NuQE training

usage: kiwi train [-h] --train-source TRAIN_SOURCE --train-target TRAIN_TARGET
                  --train-alignments TRAIN_ALIGNMENTS
                  [--train-source-tags TRAIN_SOURCE_TAGS]
                  [--train-target-tags TRAIN_TARGET_TAGS] --valid-source
                  VALID_SOURCE --valid-target VALID_TARGET --valid-alignments
                  VALID_ALIGNMENTS [--valid-source-tags VALID_SOURCE_TAGS]
                  [--valid-target-tags VALID_TARGET_TAGS]
                  [--valid-source-pos VALID_SOURCE_POS]
                  [--valid-target-pos VALID_TARGET_POS]
                  [--predict-target [PREDICT_TARGET]]
                  [--predict-gaps [PREDICT_GAPS]]
                  [--predict-source [PREDICT_SOURCE]]
                  [--wmt18-format [WMT18_FORMAT]]
                  [--source-max-length SOURCE_MAX_LENGTH]
                  [--source-min-length SOURCE_MIN_LENGTH]
                  [--target-max-length TARGET_MAX_LENGTH]
                  [--target-min-length TARGET_MIN_LENGTH]
                  [--source-vocab-size SOURCE_VOCAB_SIZE]
                  [--target-vocab-size TARGET_VOCAB_SIZE]
                  [--source-vocab-min-frequency SOURCE_VOCAB_MIN_FREQUENCY]
                  [--target-vocab-min-frequency TARGET_VOCAB_MIN_FREQUENCY]
                  [--keep-rare-words-with-embeddings [KEEP_RARE_WORDS_WITH_EMBEDDINGS]]
                  [--add-embeddings-vocab [ADD_EMBEDDINGS_VOCAB]]
                  [--embeddings-format {polyglot,word2vec,fasttext,glove,text}]
                  [--embeddings-binary [EMBEDDINGS_BINARY]]
                  [--source-embeddings SOURCE_EMBEDDINGS]
                  [--target-embeddings TARGET_EMBEDDINGS]
                  [--bad-weight BAD_WEIGHT] [--window-size WINDOW_SIZE]
                  [--max-aligned MAX_ALIGNED]
                  [--source-embeddings-size SOURCE_EMBEDDINGS_SIZE]
                  [--target-embeddings-size TARGET_EMBEDDINGS_SIZE]
                  [--freeze-embeddings [FREEZE_EMBEDDINGS]]
                  [--embeddings-dropout EMBEDDINGS_DROPOUT]
                  [--hidden-sizes HIDDEN_SIZES [HIDDEN_SIZES ...]]
                  [--dropout DROPOUT]
                  [--init-type {uniform,normal,constant,glorot_uniform,glorot_normal}]
                  [--init-support INIT_SUPPORT]

data

--train-source Path to training source file
--train-target Path to training target file
--train-alignments
 Path to train alignments between source and target.
--train-source-tags
 Path to training label file for source (WMT18 format)
--train-target-tags
 Path to training label file for target
--valid-source Path to validation source file
--valid-target Path to validation target file
--valid-alignments
 Path to valid alignments between source and target.
--valid-source-tags
 Path to validation label file for source (WMT18 format)
--valid-target-tags
 Path to validation label file for target
--valid-source-pos
 Path to training PoS tags file for source
--valid-target-pos
 Path to training PoS tags file for target

data processing options

--predict-target
 

Predict Target Tags.
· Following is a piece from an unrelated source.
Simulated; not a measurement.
{"formula": "Ca4C3S", "space_group": "R3m", "property": "Bader charges", "method": {"name": "r²SCAN+rVV10, with Bader's analysis of the density", "program": "our DFT code", "known_error": "In our tests on over 100 crystals, our DFT code's and VASP's mean charges of an element differed by 0.01 e in the median, and by about 0.3 e at most, in perchlorates, where our DFT code's match a calculation with all the electrons."}, "notes": ["Sites are numbered by element in the order of the structure's list, and are given only where an element's atoms differ by 0.05 e or more.", "A Bader charge is not an oxidation state: in a salt it's usually smaller, and in an alloy it also counts how the atoms share the space.", "Our own script averages the atoms' charges, and gives any maximum of the density on a bond between two like atoms of a non-metal or metalloid to those atoms.", "Electrons between the atoms, as in an electride, count as an atom's unless the density has a maximum there."], "structure": {"cell": {"a": 4.012, "c": 36.623}, "sites": [["Ca", "3a", 0, 0, 0], ["Ca", "3a", 0, 0, 0.1512], ["Ca", "3a", 0, 0, 0.4092], ["Ca", "3a", 0, 0, 0.5768], ["C", "3a", 0, 0, 0.706], ["C", "3a", 0, 0, 0.7423], ["C", "3a", 0, 0, 0.7788], ["S", "3a", 0, 0, 0.2867]], "relaxed_in": "r²SCAN+rVV10", "starting_structure": "a calculated one from the Open Quantum Materials Database"}, "values": {"mean_charges_e": {"Ca": 1.16, "C": -1.02, "S": -1.59}, "charges_of_unlike_sites_e": {"Ca1": 1.5, "Ca2": 1.23, "Ca3": 1.38, "Ca4": 0.52, "C1": -0.86, "C2": -1.24, "C3": -0.95}, "mean_basin_volumes_Å3": {"Ca": 20.8, "C": 17.5, "S": 34.3}}, "ground_state": {"method": "r²SCAN+rVV10", "program": "our DFT code", "energy_above_hull_meV_per_atom": 101, "magnetic_order": "none"}, "run_times": {"this_property": ["Our DFT code, r²SCAN+rVV10 single point with Bader charges (8 atoms, 675 k-points): 28 s on 4 vCPUs (AMD EPYC)."]}}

Leave unchanged for WMT17 format

Default: True

--predict-gaps

Predict Gap Tags.

Default: False

--predict-source
 

Predict Source Tags.

Default: False

--wmt18-format

Read target tags in WMT18 format.

Default: False

--source-max-length
 

Maximum source sequence length

Default: inf

--source-min-length
 

Truncate source sequence length.

Default: 1

--target-max-length
 

Maximum target sequence length to keep.

Default: inf

--target-min-length
 

Truncate target sequence length.

Default: 1

vocabulary options

--source-vocab-size
 Size of the source vocabulary.
--target-vocab-size
 Size of the target vocabulary.
--source-vocab-min-frequency
 

Min word frequency for source vocabulary.

Default: 1

--target-vocab-min-frequency
 

Min word frequency for target vocabulary.

Default: 1

--keep-rare-words-with-embeddings
 

Keep words that occur less then min-frequency but are in embeddings vocabulary.

Default: False

--add-embeddings-vocab
 

Add words from embeddings vocabulary to source/target vocabulary.

Default: False

--embeddings-format
 

Possible choices: polyglot, word2vec, fasttext, glove, text

Word embeddings format. See README for specific formatting instructions.

Default: “polyglot”

--embeddings-binary
 

Load embeddings stored in binary.

Default: False

--source-embeddings
 Path to word embeddings file for source.
--target-embeddings
 Path to word embeddings file for target.

hyper-parameters

--bad-weight

Relative weight for bad labels.

Default: 3.0

--window-size

Sliding window size.

Default: 3

--max-aligned

Max number of alignments between source and target.

Default: 5

--source-embeddings-size
 

Word embedding size for source.

Default: 50

--target-embeddings-size
 

Word embedding size for target.

Default: 50

--freeze-embeddings
 

Freeze embedding weights during training.

Default: False

--embeddings-dropout
 

Dropout rate for embedding layers.

Default: 0.0

--hidden-sizes

List of hidden sizes.

Default: [400, 200, 100, 50]

--dropout

Dropout rate for linear layers.

Default: 0.0

--init-type

Possible choices: uniform, normal, constant, glorot_uniform, glorot_normal

Distribution type for parameters initialization.

Default: “uniform”

--init-support

Parameters are initialized over uniform distribution with support (-param_init, param_init). Use 0 to not use initialization.

Default: 0.1